* _WHAT TO DO_: Lines in the data below that contain the word "measured" are to be copied.

───── TASK DATA ─────

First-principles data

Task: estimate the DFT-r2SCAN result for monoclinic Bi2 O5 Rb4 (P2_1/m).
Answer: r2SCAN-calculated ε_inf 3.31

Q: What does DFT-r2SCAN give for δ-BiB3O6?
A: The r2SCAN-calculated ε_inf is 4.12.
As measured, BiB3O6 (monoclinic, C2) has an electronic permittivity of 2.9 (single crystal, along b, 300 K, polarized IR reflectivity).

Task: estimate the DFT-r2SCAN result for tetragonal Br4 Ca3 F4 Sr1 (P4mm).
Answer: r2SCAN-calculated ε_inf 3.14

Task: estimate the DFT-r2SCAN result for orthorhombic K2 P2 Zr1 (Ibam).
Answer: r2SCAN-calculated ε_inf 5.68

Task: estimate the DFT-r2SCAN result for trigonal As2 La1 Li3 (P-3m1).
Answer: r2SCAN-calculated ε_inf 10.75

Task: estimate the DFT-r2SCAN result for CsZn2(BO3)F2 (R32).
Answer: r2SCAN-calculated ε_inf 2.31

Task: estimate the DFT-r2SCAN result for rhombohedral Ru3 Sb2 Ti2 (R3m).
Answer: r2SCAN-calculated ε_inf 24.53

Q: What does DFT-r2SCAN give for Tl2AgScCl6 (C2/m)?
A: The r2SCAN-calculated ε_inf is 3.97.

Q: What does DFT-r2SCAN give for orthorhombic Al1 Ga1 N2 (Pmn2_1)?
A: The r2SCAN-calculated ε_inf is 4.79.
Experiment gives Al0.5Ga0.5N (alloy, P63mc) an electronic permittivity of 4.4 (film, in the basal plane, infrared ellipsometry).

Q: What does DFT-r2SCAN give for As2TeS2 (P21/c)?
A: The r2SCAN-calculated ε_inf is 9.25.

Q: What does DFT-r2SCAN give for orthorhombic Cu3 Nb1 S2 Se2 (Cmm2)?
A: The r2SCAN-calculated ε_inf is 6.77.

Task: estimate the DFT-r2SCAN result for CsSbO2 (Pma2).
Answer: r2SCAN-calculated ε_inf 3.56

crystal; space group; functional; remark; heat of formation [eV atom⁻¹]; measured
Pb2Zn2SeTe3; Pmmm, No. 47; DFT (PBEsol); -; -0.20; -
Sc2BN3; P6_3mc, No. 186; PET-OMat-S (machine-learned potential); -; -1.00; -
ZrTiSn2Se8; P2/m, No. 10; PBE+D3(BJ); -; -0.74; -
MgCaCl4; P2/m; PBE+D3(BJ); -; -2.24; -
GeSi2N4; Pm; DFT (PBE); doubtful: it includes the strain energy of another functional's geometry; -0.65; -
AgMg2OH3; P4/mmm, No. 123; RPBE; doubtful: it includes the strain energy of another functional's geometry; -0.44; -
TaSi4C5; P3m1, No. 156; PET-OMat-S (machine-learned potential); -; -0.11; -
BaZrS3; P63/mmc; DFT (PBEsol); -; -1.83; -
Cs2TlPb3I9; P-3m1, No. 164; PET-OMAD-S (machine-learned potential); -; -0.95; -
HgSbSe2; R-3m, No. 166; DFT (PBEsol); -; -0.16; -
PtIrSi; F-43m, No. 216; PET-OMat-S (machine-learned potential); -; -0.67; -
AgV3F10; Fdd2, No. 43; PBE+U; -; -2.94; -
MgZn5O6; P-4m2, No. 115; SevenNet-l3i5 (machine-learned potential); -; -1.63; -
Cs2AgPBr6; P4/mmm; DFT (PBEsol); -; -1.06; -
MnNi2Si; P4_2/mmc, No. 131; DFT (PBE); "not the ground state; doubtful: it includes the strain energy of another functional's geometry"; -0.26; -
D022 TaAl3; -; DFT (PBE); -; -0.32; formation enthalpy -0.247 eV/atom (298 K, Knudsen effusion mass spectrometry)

─────

* _ANSWER SPACE_:
As measured, BiB3O6 (monoclinic, C2) has an electronic permittivity of 2.9 (single crystal, along b, 300 K, polarized IR reflectivity).
crystal; space group; functional; remark; heat of formation [eV atom⁻¹]; measured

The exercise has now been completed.